Leaders can inadvertently derail productivity and innovation through their design of organizational systems. Structural conflicts between people and departments are often one of the unintended consequences of this.
And leaders are the only ones with authority to do something about it.
According to Gallup’s 2013 State of the American Workforce report, poor management is responsible for the 20% actively disengaged employees. This costs the U.S. $450 to $550 billion annually. Conversely, Gallup found that the most engaged employees (30% of the workforce)—those with the best management—create the most innovative ideas, attract new customers, and are the most entrepreneurial.
A study identified common patterns of behaviors that characterize a bad boss which can be summarized as poor social and people skills.
Leaders must promote people with excellent “soft” skills because these lead to engaged employees who produce hard results.
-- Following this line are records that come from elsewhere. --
Calculated properties

## Sr2CaPbO in P4/mmm
LAK results
remark: doubtful: the cell and its end members may not have kept one structure
energy of mixing from Sr3PbO and Ca3PbO in the Pm-3m structure: 20.85 meV/atom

intermetallic Ti4W5 in No. 164
functional: GGA-PBEsol
mean density of states in a window of roughly ±0.2 eV centred on EF: 1.326 states/eV per atom

intermetallic MoNi3 in No. 59, -1.2% biaxial strain in the (010) plane
functional: SOGGA11
mean density of states in a window of roughly ±0.2 eV centred on EF: 0.890 states/eV per atom

intermetallic NiAgCu2 in No. 10, +1% biaxial strain in the (100) plane
functional: r²SCAN
mean density of states in a window of roughly ±0.2 eV centred on EF: 0.477 states/eV per atom
average vF: 5.367 10⁵ m/s
E_strain: 1.973 meV atom⁻¹
direction-averaged in-plane stress σip (positive for tension): 2.610 GPa

intermetallic MnNi6Ga in No. 123
functional: LDA
mean density of states in a window of roughly ±0.2 eV centred on EF: 1.255 states/eV per atom
electron spin polarization in an energy window around EF: 9.51 %
highest spin magnetic moment among all atomic sites: 2.694 μB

First-principles data

* tetragonal Sc8Ag4Ga3Sn(100) surface [P4/mmm]: DFT-r2SCAN surface energy 1.52 J/m²
* W6OBr3Cl7 [R32], (10-17) surface: r2SCAN+rVV10 (remark: perhaps lowered by a distortion) surface energy 1.08 J/m²
* hexagonal ScNbCoAl3(10-10) surface [P6_3mc]: DFT-r2SCAN surface energy 1.80 J/m²
* tetragonal VNiB3(001) surface [I4_1/amd], no spin: DFT-r2SCAN surface energy 1.88 J/m²
* Mg2Be17 [R-3m], (21-31) surface: DFT-r2SCAN surface energy 1.83 J/m²
* tetragonal MgAs2(211) surface [I4_122]: DFT-r2SCAN (remark: may be polar) surface energy 0.66 J/m²
* orthorhombic La2Pd3Ge5(010) surface [Ibam]: DFT-r2SCAN surface energy 1.11 J/m²
* cubic Mn7O8(210) surface [Fm-3m]: DFT-r2SCAN surface energy 1.03 J/m²
* hexagonal BiZr3N2(0001) surface [P6_3/mmc]: DFT-r2SCAN surface energy 0.48 J/m²
* orthorhombic PtSbAs(001) surface [Pbca]: r2SCAN+rVV10 surface energy 1.15 J/m²
* triclinic Ba12Zn11PdZr2S28(10-2) surface [P1]: DFT-r2SCAN (remark: perhaps lowered by a distortion) surface energy 0.55 J/m²
* Ti3Mo2GeC4 [P63/mmc], (0001) surface: DFT-r2SCAN surface energy 1.79 J/m²
* tetragonal Nb5Re2Os(112) surface [I4/mmm]: DFT-r2SCAN surface energy 3.10 J/m²
* rhombohedral CoZn3Ga(21-31) surface [R-3m], no spin: DFT-r2SCAN surface energy 1.27 J/m²
* rhombohedral Ba4Ce2BiNbO12(10-14) surface [R-3]: DFT-r2SCAN surface energy 0.69 J/m²
* trigonal Mn2Ni3In(11-20) surface [P-3m1]: DFT-r2SCAN surface energy 1.60 J/m²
| compound | space group | system | measured | functional | BSE refractive index at 589 nm |
|---|---|---|---|---|---|
| monoclinic CaMg5Se6 | C2/m | - | - | HSE06+BSE | 2.685 |
| HfSnO4 | I41/amd | - | - | HSE06+BSE | 2.155 |
| GaAl3N4 | P-4m2 | -3.6% biaxial strain in the (001) plane | - | HSE06+BSE | 2.242 |
| rhombohedral SrCaTe2 | R-3m | - | - | HSE06+BSE | 2.840 |
| Ga2O3 | P63/mmc | - | Ga2O3 (C2/m): refractive index = 1.93 | HSE06+BSE | 1.978 |
| trigonal lutetium oxysulfide (Lu2O2S) | P-3m1 | constrained to the Sc2O2S lattice | - | HSE06+BSE | 2.359 |
| hexagonal actinium oxide | P-3m1 | P = 8 GPa | - | HSE06+BSE | 2.216 |
| trigonal MgAs2O6 | P-31m | under uniaxial strain of -2.4% in the [11-20] direction | - | HSE06+BSE | 1.903 |
| Be5CdTe6 | P31m | - | - | G0W0+BSE | 3.026 |
| tetragonal Ba3InO4F | I4/mcm | - | - | HSE06+BSE | 2.048 |
| CaGa2O4 | Fd-3m | - | CaGa2O4 (phase not stated): refractive index = 1.751 (at 589 nm, least principal value) | HSE06+BSE | 1.950 |
| Ag3GaP2O8 | C2/m | on the lattice of Na3GaP2O8 | - | HSE06+BSE | 1.947 |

- Ag5AuSn in C2/c, No. 15: r2SCAN meta-GGA Ag 4d partial density of states at the Fermi level per eV per Ag atom 0.046, Au 5d partial density of states at the Fermi level per eV per Au atom 0.059, Sn 5s partial density of states at the Fermi level per eV per Sn atom 0.097, Sn 5p partial density of states at the Fermi level per eV per Sn atom 0.59
- Y4GeAs2Se in P2/m, No. 10: r2SCAN meta-GGA Y 4d partial density of states at the Fermi level per eV per Y atom 0.13, Ge 4s partial density of states at the Fermi level per eV per Ge atom 0.001, Ge 4p partial density of states at the Fermi level per eV per Ge atom 0.24, As 4s partial density of states at the Fermi level per eV per As atom 0.001, As 4p partial density of states at the Fermi level per eV per As atom 0.070, Se 4p partial density of states at the Fermi level per eV per Se atom 0.020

{"compound": "Au", "method": "LAK", "bulk modulus [GPa]": 98, "observed": "bulk modulus = 173 GPa"}
{"compound": "CdCl2-type NiI2", "method": "BLYP", "remark": "it relaxed far from the starting structure", "computed band gap [eV]": 0.52, "observed": "band gap = 1.4 eV (300 K, photocurrent spectroscopy)"}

Simulation summary

## WMoSe4 (#187)
HSE06 hybrid DFT results
complexity factor of the holes in HSE06: 1.1
density-of-states mass of the holes in HSE06: 0.75 mₑ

Employees resent it when poor performance or bad management is not adequately addressed. Their motivation goes down and soon they do barely enough to meet expectations.
People inherently ask:
- Why give 110% when someone giving only 80% or less can get away with it?
- Why share their most creative ideas when the immediate supervisor takes the credit or doesn’t want change?
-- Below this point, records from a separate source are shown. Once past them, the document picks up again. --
Simulation summary

Formula	Space group	System	Theory	Result
MgGeAl2In2Se8	Cm	-	DFT-r2SCAN	ΔEf -0.8 eV per atom
Ag2AsOF5	Imm2	-	SevenNet-0+D3(BJ) (machine-learned potential)	ΔEf -1.4 eV per atom
ordered BaIn2.5Al1.5	P-4m2	-1.5% biaxial strain in the (001) plane	DFT-r2SCAN	strain energy 3.562 meV atom⁻¹; mean biaxial stress (tension positive) -1.351 GPa
Al3CoPt2	P4/mmm	-	PBEsol+SOC	density of states within about 0.2 eV of the Fermi energy 0.516 states/eV per atom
Computed values

PBEsol run on X2-Y2SiO5, biaxial ε_∥ = +0.5%, (010) plane finished: average electron effective mass = 0.54 m₀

Compound, Symmetry, System, Theory, Remark, Result, expt.
carobbiite (potassium fluoride), -, -, HSE06, -, lattice constant a 5.369 Å, a = 5.34 Å (298 K)
WOCl4, I4, -, BLYP, -, computed band gap 1.93 eV, -
gamma-tungsten oxide (W18O49), -, -, BEEF-vdW, -, lattice constant a 14.201 Å; lattice constant b 3.818 Å; lattice constant c 17.897 Å; cell angle β 110.64 degrees, "a = 18.329, b = 3.784, c = 14.037 Å (polycrystal, powder X-ray diffraction, on the paper's own axes)"
PbFeO(BO3), Pnma, -, PBE0, -, isotropic shear modulus 37.0 GPa; isotropic Young's modulus 93.8 GPa; isotropic Poisson's ratio 0.268; elastic constant C11 57.8 GPa; elastic constant C12 40.7 GPa; elastic constant C13 60.9 GPa, -
BaGd2ZnO5, Pnma, -, PBE+D3, -, spin moment of Gd 6.79 μB, -
ferroelectric tin thiohypodiphosphate, -, -, revPBE+D3, -, formation energy -0.42 eV/atom, -
lutetium, P6_3/mmc, -, rVV10, -, lattice constant a 3.491 Å; lattice constant c 5.441 Å, "a = 3.505, c = 5.549 Å (α, hP2, 298 K)"
bcc tantalum, -, -, vdW-DF-cx, -, elastic constant C33 284 GPa; elastic constant C44 75.0 GPa; elastic constant C66 75.0 GPa, "C44 82.5 GPa (at 25 °C, by ultrasonic pulse superposition, on a single crystal)"
cubic pyrochlore Cd2Re2O7, -, -, r2SCAN+D3, -, longitudinal speed of sound 5.84 km/s; transverse speed of sound 3.19 km/s; Debye temperature 461 K, Debye temperature 458 K
sodium metaborate, R-3c, -, PBE, -, formation energy -2.26 eV/atom, formation enthalpy -975.7 kJ/mol (298 K)
CaZn2N2, P-3m1, structure relaxed at the r²SCAN level, G0W0@r2SCAN, -, computed band gap 1.93 eV, "band gap 1.9 eV (crystalline CaZn2N2, powder, 300 K, optical absorption)"
Fe2MnGa, Fm-3m, -, r2SCAN+rVV10, -, spin moment of Fe 2.58 μB; spin moment of Mn 3.44 μB, -
LuAu2, I4/mmm, -, vdW-DF3-opt2, -, volume 19.7 Å³/atom, -
yttrium platinum antimonide, F-43m, structure relaxed at the r²SCAN level, DD-r2SCANH, "without spin–orbit coupling, which may invert its bands", computed band gap 0.68 eV, band gap 0.16 eV (high-temperature resistivity)
Magnéli phase V5O9, -, -, r2SCAN+U, -, formation energy -2.50 eV/atom, formation enthalpy -3380.4 kJ/mol (298 K)
rhombohedral perovskite cesium germanium iodide, -, based on the r²SCAN-rVV10 crystal structure, HSE06, -, computed band gap 1.07 eV, band gap 1.6 eV
ScCl3, R-3, -, HSE06, -, computed band gap 5.52 eV, -
barium hexaferrite (BaFe12O19), -, -, r2SCAN, -, net magnetic moment 0.62 μB/atom, "saturation moment per atom 0.625 μB (M-type hexagonal ferrite (magnetoplumbite), 0 K)"
demicheleite-(Cl) (bismuth sulfochloride), -, -, r2SCAN+D4, -, formation energy -0.82 eV/atom, "formation enthalpy -207.5 kJ/mol (powder, 298 K, decomposition pressure measurements)"
Cs2AgF4, Cmce, -, rev-vdW-DF2, -, formation energy -2.21 eV/atom, -
Cs2Cd3Te4, Ibam, on the r2SCAN+rVV10 structure, G0W0@PBE, -, computed band gap 2.72 eV, band gap 2.45 eV (direct)
Cs2ZnGe3Te8, P2_12_12_1, -, r2SCAN+D3, -, volume 36.4 Å³/atom, "volume 35.86 Å³/atom (293 K, diffraction)"
chalcopyrite zinc germanium phosphide, I-42d, -, B3LYP, -, static dielectric constant 11.9, static permittivity 11.48 (chalcopyrite)
LiEuPSe4, Ama2, -, PBE, -, computed least direct gap 0.08 eV, optical gap 2.0 eV (at an unstated temperature)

- Why buck the system if the potential for harm is greater than the potential for gain?
Performance Management Systems
While most performance management systems are structured correctly, executing them is a hit or miss proposition in many organizations.
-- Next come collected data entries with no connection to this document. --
DFT results

formula & space group & system & theory & remark & result \\
\hline
Janus SnSSe & P3m1 & ultrathin sheet, 1 layer & DFT-LDA & doubtful: it includes the strain energy of another functional's geometry & enthalpy of formation -0.4 eV/atom \\
sylvanite AuAgTe$_{4}$ & - & Mn incorporated on the Ag sublattice (Mn$_{Ag}$), 1 in 4 & DFT (PBEsol) & doubtful & energy of substitution -0.1 eV \\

When CoAg [P-6m2] is calculated with PET-OMat-S (machine-learned potential), the lowest optical phonon at the zone centre (negative if imaginary) is 84.71 cm⁻¹.
We ran DFT-PBEsol on the (110) surface plane of chalcopyrite AgGaS2 [I-42d, tetragonal] (6.0 Å thin film) and found that its surface energy is 0.44 J/m2.
We ran PBE0@PBE on the (100) surface plane of ordered Hf0.5Zr0.5O2 [Pmmn, orthorhombic] (7.1 Å thin film) and found that its theoretical band gap is 6.16 eV.
We ran r²SCAN+rVV10 on Bi at the Pt position (Bi_Pt) in PtSe4Sn [P-3m1, trigonal] (1/4 substitution) and found that its density of states within about 0.4 eV of the Fermi level is 0.249 states/eV per atom.
We ran DFT-PBEsol on the (110) surface plane of diamond (C) (H-terminated 10.1 Å slab) and found that its surface energy relative to the bulk and H2 molecules is -0.794 J/m².
We ran DFT-PBEsol on the (100) surface plane of NbO4V [I-4m2, tetragonal] (7.7 Å thin film) and found that its magnetic moment is 0.32 μB/atom.
When N at the C position (N_C) in B1 CTa (1/16 substitution) is calculated with SCAN, the density of states within about 0.4 eV of the Fermi level is 0.276 states/eV per atom.
When the (101) surface plane of CoNiSi4 [P4/mmm, tetragonal] (9.2 Å thin film) is calculated with DFT-PBE, the work function is 5.09 eV.
We ran DFT-r2SCAN on CGeSi2 [P-4m2, tetragonal] (remark: doubtful: it includes the strain energy of another functional's geometry) and found that its energy of mixing from SiGe and SiC in the F-43m structure is 460.4 meV/atom.
Measurements on NZr (Fm-3m) find a work function of 3.9 eV. We ran DFT-r2SCAN on the (10-10) surface plane of NZr [P6_3/mmc, hexagonal] (5.5 Å thin film) and found that its work function is 3.64 eV.
We ran DFT (LDA) on the (100) surface plane of Al4Ti [C2/m, monoclinic] (10.8 Å thin film) (remark: doubtful: it includes the strain energy of another functional's geometry) and found that its surface energy is 1.59 J/m2.
When the (100) surface plane of C54 Ge2Ti (3.7 Å thin film) is calculated with DFT-PBE, the density of states within about 0.2 eV of the Fermi level is 0.677 states/eV per atom.
We ran DFT-PBEsol on the (010) surface of TiNbSi4 [Amm2] (7.1 Å film) (remark: doubtful: it includes the strain energy of another functional's geometry) and found that its surface energy is 2.14 J/m2.
We ran SCAN on a two-dimensional crystal of ordered In0.5Ga0.5Se0.5Te0.5 [R3m, rhombohedral] (3-layer slab) (remark: doubtful) and found that its electron affinity is 3.62 eV.
When Ag substituting for Li in LiHg3 [P63/mmc] (under +1.2% of biaxial strain in the (0001) plane, 1 in 6) is calculated with AM05, the density of states within about 0.4 eV of the Fermi level is 0.259 states/eV per atom.
When AgCs2F6Na [I4/mmm, tetragonal] is calculated with DFT-PBE, the density is 4.452 g/cm³, the mean distance to the nearest neighbour is 2.280 Å, the lattice constant a is 6.235 Å, the lattice constant c is 9.798 Å, the mean distance from Ag to its 4 nearest neighbours is 1.964 Å and the mean distance from Na to its 4 nearest neighbours is 2.345 Å.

- Some managers are plain uncomfortable with giving performance feedback.
- Well-intentioned senior leaders, expecting their managers to deal with performance issues, only want to see “meets or exceeds” on appraisals.
- This causes managers to avoid checking the “needs improvement or does not meet” box, fearing it could negatively affect their career or end-of-year bonus for their unit.
Leaders should hold their managers accountable for dealing with poor performers and reward them when they do. And yes, inadequate people skills in a manager constitutes poor performance and it should be addressed.
Competing Reporting Relationships
You see this with cross-functional project teams. Often people on such teams report to a division manager but work under a different project manager. Conflicts can erupt between the two managers who are both vying for the same resource: the employee’s time.
The employee may end up in conflict with either manager due to competing priorities.
Team members may end up at cross purposes because of lack of clarity about goals and time commitments.
Establish a matrix style reporting structure for cross-functional teams. Clarify expectations and priorities regarding specific deliverables, time to work on the project, and reporting relationships.
Unclear or Overlapping Roles and Responsibilities
This type of situation can create bad feelings between employees, turning a simple-to-solve structural conflict into an interpersonal one. These are territorial conflicts as in, “Hey, that’s my job.”
It can leave employees worrying about whether management thinks they can’t do the job, or has plans to downsize. Another conflict related to unclear roles is when tasks fall through the cracks and blame starts flying.
Fortunately though, unclear roles and responsibilities are a common problem and relatively easy to solve.
Reward and Recognition Systems
Individuals need to know that their contributions matter. If they work independently and don’t rely on co-workers for information, resources or idea generation, then an individual reward and recognition system is best. If results require teamwork, a team incentive is also necessary.
A good ratio is to create an incentive that gives 2/3 for individual contributions and 1/3 for teamwork.
Without an individual incentive, some people might coast and ride the coattails of their teammates, creating resentment. Not including a team incentive when you need team creativity and problem solving, could create unproductive competition among individuals.
In addition to company-wide bonuses, consider including localized recognition events and rewards. These can be low-cost but personalization is a powerful motivator.
Of course, the best reward of all comes from allowing employees to identify and solve problems and develop innovations. Tapping into intrinsic motivation is the most powerful of all.
The structural side of organizational communication systems has to do with how easy it is for employees to communicate with people and decision-makers across units. The more silo-ed and hierarchical the communications are, the more difficult it will be for employees to collaborate and exchange critical information.
The conflicts resulting from an inability to communicate effectively across organizational boundaries usually have to do with unintended consequences of changes made in one part of the organization that has a negative impact on another.
Another type of conflict occurs when work units have different norms and rules about how, when, and to whom to communicate. Misinterpretations, misunderstandings, and missed communication—all can erupt into conflict unless someone catches them early and deals with them.
Design formal communications to facilitate employees’ ability to work together effectively.
One simple tool for extremely effective weekly communication is something called 15Five.
Entire books have been written about each of the categories above. Clearly, much more could be said. The key is to assess how organizational structures might be contributing to employee conflicts and make adjustments.
What would you do to mitigate against the unintended consequences of structure conflicts?